▶ [WHAT THE EXERCISE ASKS] Show all the lines in the data below that include the word "remark".
==== DATA FOR THIS TASK
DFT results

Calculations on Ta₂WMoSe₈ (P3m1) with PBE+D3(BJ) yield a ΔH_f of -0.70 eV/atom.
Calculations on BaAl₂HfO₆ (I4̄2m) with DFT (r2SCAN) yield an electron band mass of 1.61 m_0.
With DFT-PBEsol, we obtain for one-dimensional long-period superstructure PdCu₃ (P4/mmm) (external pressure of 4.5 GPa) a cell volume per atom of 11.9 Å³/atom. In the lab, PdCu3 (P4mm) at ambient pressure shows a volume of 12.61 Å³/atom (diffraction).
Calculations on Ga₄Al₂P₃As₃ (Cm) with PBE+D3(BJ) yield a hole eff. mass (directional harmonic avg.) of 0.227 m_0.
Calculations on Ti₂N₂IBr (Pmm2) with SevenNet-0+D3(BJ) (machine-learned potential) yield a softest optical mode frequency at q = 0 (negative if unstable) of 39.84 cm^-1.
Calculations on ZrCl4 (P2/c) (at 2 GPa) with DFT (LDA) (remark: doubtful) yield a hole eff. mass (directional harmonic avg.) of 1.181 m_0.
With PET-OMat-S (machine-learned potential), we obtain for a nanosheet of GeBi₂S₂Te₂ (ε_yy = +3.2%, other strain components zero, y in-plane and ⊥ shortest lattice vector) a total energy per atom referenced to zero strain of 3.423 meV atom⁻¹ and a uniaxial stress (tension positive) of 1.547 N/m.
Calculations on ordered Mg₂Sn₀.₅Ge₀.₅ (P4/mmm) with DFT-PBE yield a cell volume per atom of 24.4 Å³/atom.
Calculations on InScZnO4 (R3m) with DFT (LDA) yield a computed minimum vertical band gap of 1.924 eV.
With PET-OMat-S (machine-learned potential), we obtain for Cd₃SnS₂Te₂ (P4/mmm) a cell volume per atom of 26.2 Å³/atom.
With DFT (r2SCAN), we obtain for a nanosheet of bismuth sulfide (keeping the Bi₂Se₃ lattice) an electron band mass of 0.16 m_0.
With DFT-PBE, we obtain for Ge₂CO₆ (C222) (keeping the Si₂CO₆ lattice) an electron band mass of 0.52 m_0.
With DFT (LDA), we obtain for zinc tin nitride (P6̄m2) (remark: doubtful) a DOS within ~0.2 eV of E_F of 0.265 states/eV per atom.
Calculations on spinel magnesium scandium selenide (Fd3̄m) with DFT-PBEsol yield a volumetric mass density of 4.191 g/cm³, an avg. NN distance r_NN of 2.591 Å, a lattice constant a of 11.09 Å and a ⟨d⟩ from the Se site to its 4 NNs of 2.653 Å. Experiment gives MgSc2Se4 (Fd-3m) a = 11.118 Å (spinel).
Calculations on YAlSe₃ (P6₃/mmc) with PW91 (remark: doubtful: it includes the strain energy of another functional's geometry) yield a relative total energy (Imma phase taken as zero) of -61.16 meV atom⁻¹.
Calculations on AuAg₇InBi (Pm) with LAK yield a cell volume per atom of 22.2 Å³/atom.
========
▶ [EXERCISE OUTPUT]
Calculations on ZrCl4 (P2/c) (at 2 GPa) with DFT (LDA) (remark: doubtful) yield a hole eff. mass (directional harmonic avg.) of 1.181 m_0.
With DFT (LDA), we obtain for zinc tin nitride (P6̄m2) (remark: doubtful) a DOS within ~0.2 eV of E_F of 0.265 states/eV per atom.
Calculations on YAlSe₃ (P6₃/mmc) with PW91 (remark: doubtful: it includes the strain energy of another functional's geometry) yield a relative total energy (Imma phase taken as zero) of -61.16 meV atom⁻¹.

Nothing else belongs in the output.